In the lawsuit against Jordan, Bragg charges that Congress does not have the power “to supervise state criminal prosecutions,” nor can Congress serve subpoenas “for the personal aggrandizement of the investigators or to punish those investigated.” 

Manhattan’s chief prosecutor went a step further and allege that Jordan and the House Judiciary Committee were “participating in a campaign of intimidation, retaliation and obstruction” on the former president’s behalf. 

“Chairman Jordan and the Committee have, in essence, appointed Congress as a super grand jury that can flex its subpoena power to second guess the judgment of New York citizens and interfere with the state criminal justice process,” the lawsuit charges.

Bragg further noted that Jordan and his allies, in numerous public statements and letters, “have changed their stories multiple times” regarding their effort to investigate the Trump indictment, creating “a scattershot hodgepodge of new purported legislative interests and purposes that supposedly justify the Committee’s unwarranted incursion into a state criminal case.”

As part of their effort, Jordan announced on Monday that the committee would hold an April 17 hearing in Lower Manhattan to focus on crime in Manhattan.

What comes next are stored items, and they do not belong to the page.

Ti on Mo's site beside a vacancy of Se in free-standing monolayer 2H-MoSe2 was studied in DFT-HSE06 (remark: not checked against measurements), where its formation energy when neutral (from hcp Ti, bcc Mo and solid Se) equals 2.17 eV.

Within transition-state theory on optB88-vdW//r2SCAN+rVV10, the reaction [C2H5O]* + MoO2Cl2 → Cl* + [C2H5O]MoO2Cl at a full inhibitor layer of ethanol (bound by EtOH + OH* → C2H5O* + H2O; 4.5 per nm²) on hydroxylated monoclinic ZrO2(-111), with 4.5 bridging OH per nm² (1.33 nm² cell, gas at 10 Pa) (remark: not checked against measurements; no saddle was found; the products lie above the transition state; with estimated vibrations) is found to have a log10 of the reaction probability per impingement at T = 400 °C of -0.1.

Within optB88-vdW//PBE0-D3(BJ), the gas-phase reaction SiH3Br → SiH2Br + H (remark: not checked against measurements) is found to have a molar reaction enthalpy at 298 K of 368.0 kJ mol⁻¹.

the gas-phase dissociative ionization e⁻ + CoMe(CO)3 → CoMe(CO)2⁺ + CO + 2 e⁻ was studied in r2SCAN-D4//ωB97X-D3(BJ) (remark: not checked against measurements; the double hybrid and the other functionals disagree; a ground state's spin is unsure), where its thermochemical threshold Eth(0 K) equals 9.35 eV.

Within r2SCAN+rVV10//rev-vdW-DF2, CF3CHCHC(CF3)O(ads) → CF3CCHC(CF3)O(ads) + H(ads) on Al-terminated θ-phase CuAl2(001) (remark: the same calculation in rev-vdW-DF2 missed its lab check) is found to have an Ea from the adsorbed reactant of 1.52 eV and an energy of the activated complex relative to the reactant in the gas phase of -1.98 eV.

Within r2SCAN+rVV10, TiO2 in the α-PbO2 structure with 2 Ti replaced by Al and 1 oxygen vacancy in a cell of 12 formula units (stress-free P1 structure, one SQS configuration) (remark: not checked against measurements; the α-PbO2-type cell's phonons weren't tested) is found to have an average Ti bond length of 1.932 Å, an ECoN(Ti) of 5.4, an average Al bond length of 1.850 Å and an ECoN(Al) of 4.9.

Within DFT-HSE06, a vacancy of Ge next to interstitial O in diamond-cubic Ge (Fd-3m) (in its lowest form at each charge) is found to have a formation energy change ΔE_form at the VBM for defect charge -1 and a -1.5% hydrostatic change in cell volume of -84 meV, a formation energy change ΔE_form at the VBM for defect charge -1 and a +1.5% hydrostatic change in cell volume of 70 meV, a change in defect formation energy at -2% biaxial strain in the (001) plane, most favorable orientation, charge state -1, Fermi level at the VBM of -580 meV, a change in defect formation energy at +2% biaxial strain in the (001) plane, most favorable orientation, charge state -1, Fermi level at the VBM of -217 meV, a formation enthalpy change of the defect in charge state -1 with uniaxial loading along [110] to -1% strain, preferred orientation, Fermi energy at the valence-band edge of -212 meV and a formation enthalpy change of the defect in charge state -1 with uniaxial loading along [110] to +1% strain, preferred orientation, Fermi energy at the valence-band edge of -52 meV.

Within r2SCAN+rVV10 on rescaled rev-vdW-DF2 geometries, the Zn_W defect 3.1 Å below the W(100) surface (remark: the same calculation in rev-vdW-DF2 missed its lab check on pure metals) is found to have a ΔE_sub (Zn from Zn(s), W to W(s)) of 1.16 eV and an impurity segregation energy, E(this site) − E(same site type 4.6 Å deep) of -0.30 eV.

wurtzite GaN doped with 8.33% Y on the cation sites ((0001) epitaxial film, biaxial strain of -3%, alloy modelled by one Ga44Y4N48 SQS, spatially uniform P reversal passing through hexagonal BN-like layers) was studied in DFT (LDA) (remark: not checked against measurements), where its activation barrier for ferroelectric switching equals 619.5 meV per formula unit and its relative energy of the reversed state (initial state = 0, dopants not redistributed) equals 0.2 meV per formula unit.

Within harmonic transition-state theory on rev-vdW-DF2, C2H4* dissociation to CH2CH* + H* on CH/Ru(0001) with 9.8 CH species/nm² (in-plane cell area 1.02 nm²) (remark: this method missed its lab check on clean surfaces' barriers) is found to have a lg(k_fwd/s⁻¹) at 200 °C of 8.7, a lg(k_fwd/s⁻¹) at 300 °C of 9.5, a lg(k_fwd/s⁻¹) at 400 °C of 10.0 and a log10 of the reverse rate constant in s⁻¹ at 300 °C, per site at unit coverages of 5.9.

Within PBEsol ΔSCF on r2SCAN+rVV10 geometries, a C atom (bonded to 2 C and O, and to N of the surface) of intact adsorbed acetylacetone (enol) on clean AlN(10-10) slab (surface concentration Γ = 1.08 nm⁻²) (remark: not checked against measurements; at best metastable, as a reacted form is lower) is found to have a C 1s binding energy shift vs. gas-phase acetylacetone (reference C bonded to O and 2 C, bond lengths to non-H atoms 1.31, 1.38 and 1.49 Å) of -0.03 eV.

Within binary-encounter-Bethe (BEB) theory on Hartree-Fock orbitals with an ωB97M-V threshold, gaseous Zn(OSiMe3) (name: (trimethylsiloxo)zinc) (remark: not checked against measurements) is found to have a ⟨σ_ion v⟩ for Maxwellian electrons at kT_e = 2 eV of 3.9e-16 m³/s, a ⟨σ_ion v⟩ for Maxwellian electrons at kT_e = 3 eV of 3.1e-15 m³/s, a ⟨σ_ion v⟩ for Maxwellian electrons at kT_e = 5 eV of 2e-14 m³/s and a ⟨σ_ion v⟩ for Maxwellian electrons at kT_e = 10 eV of 1.1e-13 m³/s.

Within CCSD(T)//ωB97X-D3(BJ), the dipolar dissociation (DD) channel e⁻ + SbO2Cl → Cl⁻ + [SbO2]⁺ + e⁻ (gas phase) (remark: not checked against measurements; a ground state's spin is unsure) is found to have a thermochemical threshold Eth(0 K) of 9.38 eV.

gaseous VO2Cl (name: chlorodioxovanadium) was studied in ωB97M-V without VV10//ωB97X-D3(BJ) (remark: not checked against measurements), where its α_iso (static, electronic) equals 7.49 Å³.

the reaction Mo(C6H6)(CO)3(g) + 3/4 CH3CH(CH3)OH(g) → Mo(s) + 5/4 C6H6(g) + 3/4 CH3C(CH3)O(g) + 3/2 CO2(g) was studied in optB88-vdW//rev-vdW-DF2 (remark: this method missed its lab check, putting depositions too far uphill), where its electronic energy change of the reaction, ΔE equals -0.72 eV, its reaction Gibbs energy at 200 °C with all gaseous species at partial pressures of 1 bar equals -1.82 eV, its reaction Gibbs energy at 300 °C with all gaseous species at partial pressures of 1 bar equals -2.04 eV and its reaction Gibbs energy at 400 °C with all gaseous species at partial pressures of 1 bar equals -2.25 eV.

The reaction O-H* + SiH2I2 → O-SiHI2* + H2 (first ligand exchange) on α-cristobalite SiO2(101) with 4.9 single silanols per nm² (1.63 nm² cell) was studied in HSE06-D3(BJ)//r2SCAN+rVV10, where its vacuum-referenced LUMO level of the slab after the step and desorption of any gaseous product equals -1.95 eV.

Within HSE06 on r2SCAN geometries, borosilicate glass (4 B : 15 Si) with a single Ga interstitial (energetically preferred site of each cell, arithmetic mean over cells) (remark: not checked against measurements; the glass is a bond-switching model) is found to have a (3+/1+) CTL above the VBM of 0.69 eV and a (1+/0) CTL above the VBM of 5.52 eV.

Within r2SCAN ΔSCF on r2SCAN+rVV10 geometries, a Cl atom (in CH3Cl2Si; bonded to Si) of reacted SiMeCl3 (split into CH3Cl2Si (on Ir) and Cl (on Ir)) on uncovered (111) face of iridium (surface concentration Γ = 0.98 nm⁻²) (remark: its lab check passed, but had no case like this; other products may be lower) is found to have a Cl 2p3/2 binding energy (referenced to the Fermi level, calibrated to one measured line) of 198.73 eV.

one Sb atom on a free-standing pristine HfS2 monolayer with the octahedral 1T structure (at the site where it adsorbs) was studied in r2SCAN+rVV10 (remark: this method missed its lab check), where its perpendicular distance from the mid-plane of the sheet equals 3.17 Å.

Within r2SCAN+rVV10//rev-vdW-DF2, surface-bound Rh(CH3C(CH2)CH3)F5 on RhAl(110) with mixed aluminum–rhodium termination (remark: the same calculation in rev-vdW-DF2 missed its lab check; some starts fell apart, so it may be short-lived) is found to have an energy of formation from Rh(s), CH4(g), HF(g) and H2(g) of 2.38 eV.

Within LAK on r2SCAN geometries, a Ga atom (bonded to 4 O; 3.21 Å from the defect) at an O vacancy holding one H (charge -1; as H on metal; the missing O was bonded to 3 Ga; nearest metals Ga at 1.6 Å, Ga at 1.9 Å, Ga at 2.4 Å, Ga at 3.2 Å and Ga at 3.5 Å) in amorphous Ga2O3 (remark: such values missed their lab check; a learned potential made the glass; metals trap two of the electrons, and in HSE06 such forms are almost never as stable as charge +1) is found to have a C_Q(⁷¹Ga) of 10.5 MHz.

α′-Ag3In (Pm-3m) was studied in DFT-r2SCAN (remark: not checked against measurements), where its Ag s-orbital share of the PDOS at EF equals 18 %, its Ag p-orbital share of the PDOS at EF equals 10 %, its Ag d contribution to the projected density of states at the Fermi level equals 14 %, its In s-orbital share of the PDOS at EF equals 9 % and its In p-orbital share of the PDOS at EF equals 49 %.

Within PBE0-D3(BJ)//ωB97X-D3(BJ), the reaction SnCl2(thf)(g) + e⁻ → SnCl(thf)(g) + Cl⁻(g) (thf: tetrahydrofuran) (remark: not checked against measurements) is found to have a thermochemical threshold Eth(0 K) of 0.58 eV.

thermal ALD of Ni2Si on Ni-terminated δ-Ni2Si(100) (axes b < a < c) from NiCp2, then SiH4, then H2 (doses: 10 Pa for 2 s then 100 Pa for 10 s then 100 Pa for 10 s, with 5 s purges) was studied in a mean-field microkinetic model on RPBE//rev-vdW-DF2 (worse than guessing on published processes) (remark: this model missed its lab check; the model has no sink for the precursor's carbon, so any that stays limits growth; saturation is unsure, as dense layers rebuild the surface; no growth of Ni2Si; that may be false, as this functional puts deposition too far uphill), where its net Ni GPC at 100 °C equals 0.00 atoms/nm², its net Si GPC at 100 °C equals 0.00 atoms/nm², its net Ni GPC at 200 °C equals 0.00 atoms/nm², its net Si GPC at 200 °C equals 0.00 atoms/nm², its net Ni GPC at 300 °C equals 0.00 atoms/nm² and its net Si GPC at 300 °C equals 0.00 atoms/nm².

That, along with subpoenaing Pomerantz to testify before the panel, is part of “a retaliatory political circus designed to undermine the rule of law and New York’s police power,” Bragg contended in the lawsuit.

The lawsuit seeks the U.S. District Court for the Southern District of New York to place an injunction on the Pomerantz subpoena in its entirety, which would no longer compel him to testify before the House Judiciary Committee, and a temporary restraining order.

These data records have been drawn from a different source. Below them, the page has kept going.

A (112̄0)-oriented surface of ordered Cd₀.₅Zn₀.₅Te (space group P3m1) (slab thickness = 8.8 Å) was studied in PBE0@PBE, where its theoretical minimum direct band gap equals 3.195 eV.
The (100) surface of Te8Se (space group C2) (3.7 Å film) was studied in DFT (PBEsol), where its theoretical minimum direct band gap equals 1.259 eV.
| compound | symmetry | case | measured | theory | remark | result |
|---|---|---|---|---|---|---|
| Ca4H6BrCl | C2/m, no. 12 | - | - | r²SCAN+D3(BJ) | without LO-TO splitting | highest Γ-point phonon frequency 1179 cm-1 |
| Ba3S2Se | P-3m1, no. 164 | lattice fixed to that of Pb3S2Se | - | HISS+SOC | - | calculated VBM–CBM gap 2.51 eV |
| CaS2 | Immm, no. 71 | - | - | SevenNet-l3i5 (machine-learned potential) | without LO-TO splitting | highest Γ-point phonon frequency 468 cm-1 |
| V3Se | Pm-3n, no. 223 | - | - | DFT (r2SCAN) | - | lowest ω_opt(Γ) (< 0 if imaginary) 150.9 cm-1 |
| ZrIrLiAl | F-43m, no. 216 | lattice fixed to that of ZrIrCuAl | - | HSE12s | - | lowest ω_opt(Γ) (< 0 if imaginary) 144.3 cm-1 |
| In5PAsSb3 | R3m, no. 160 | - | - | DFT-PBEsol | - | c33 90.64 GPa; c44 20.01 GPa; Poisson's ratio (Hill) 0.301; estimated Vickers hardness (empirical correlation) 3.338 GPa; longitudinal wave speed c_L in a polycrystal 3.745 km s⁻¹; speed of sound (shear waves, polycrystal) 2.000 km s⁻¹ |
| Na2CdZnP2 | P-6m2, no. 187 | - | - | hybrid DFT (HSE06) | - | calculated VBM–CBM gap 1.05 eV |
| Mg2PbS3 | P-3m1, no. 164 | - | - | hybrid DFT (HSE06) | - | calculated VBM–CBM gap 1.82 eV |
| AuBC4N4 | P-43m | on the lattice of CuBC4N4 | - | DFT-PBEsol | - | calculated VBM–CBM gap 3.74 eV |
| Ba2MnZn2As2O2 | I4/mmm, no. 139 | - | a = 4.234 Å | DFT (r2SCAN) | - | a 4.222 angstrom; lattice parameter c 19.49 angstrom; ρ 6.138 g cm⁻³; average distance from each atom to its closest neighbor 2.458 angstrom; minimum first-shell distance around Mn 2.111 angstrom; first-shell Mn bond distance (max.) 2.111 angstrom |
| Fr2PdH6 | Fm-3m, no. 225 | external pressure of 1 GPa | - | DFT (r2SCAN) | - | calculated minimum direct band gap 3.678 eV |
| AgCu2Br4 | I-4, no. 82 | lattice fixed to that of AgCu2I4 | - | DFT (r2SCAN) | - | lowest ω_opt(Γ) (< 0 if imaginary) 36.93 cm-1 |
| MgCd2Zn2Se5 | R3m, no. 160 | - | - | PET-MAD-S 1.6 (machine-learned potential) | - | V/N 25.8 Å3/atom |
| TiNbC | R-3m, no. 166 | - | - | DFT-PBEsol | - | V/N 13.4 Å3/atom |
| Mg2Y3Hf | P4/mmm | - | - | hybrid DFT (HSE06) | - | calculated VBM–CBM gap 0.00 eV |
| Ba | Im-3m | +1.5% biaxial strain in the (001) plane | - | PET-OMat-S (machine-learned potential) | - | energy relative to the unstrained structure 0.693 meV atom⁻¹; mean in-plane stress (negative in compression) 0.127 GPa |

Should the subpoena be upheld, however, Bragg noted that it “still would not be enforceable because it could allow the Committee to seek grand jury material, confidential investigative material and information clearly protected by the attorney-client, work product, deliberative process, law enforcement, informant’s and public interest privileges.”

Jordan has up to 60 days to respond to Bragg’s lawsuit in federal court. 

The New York Times first reported the story.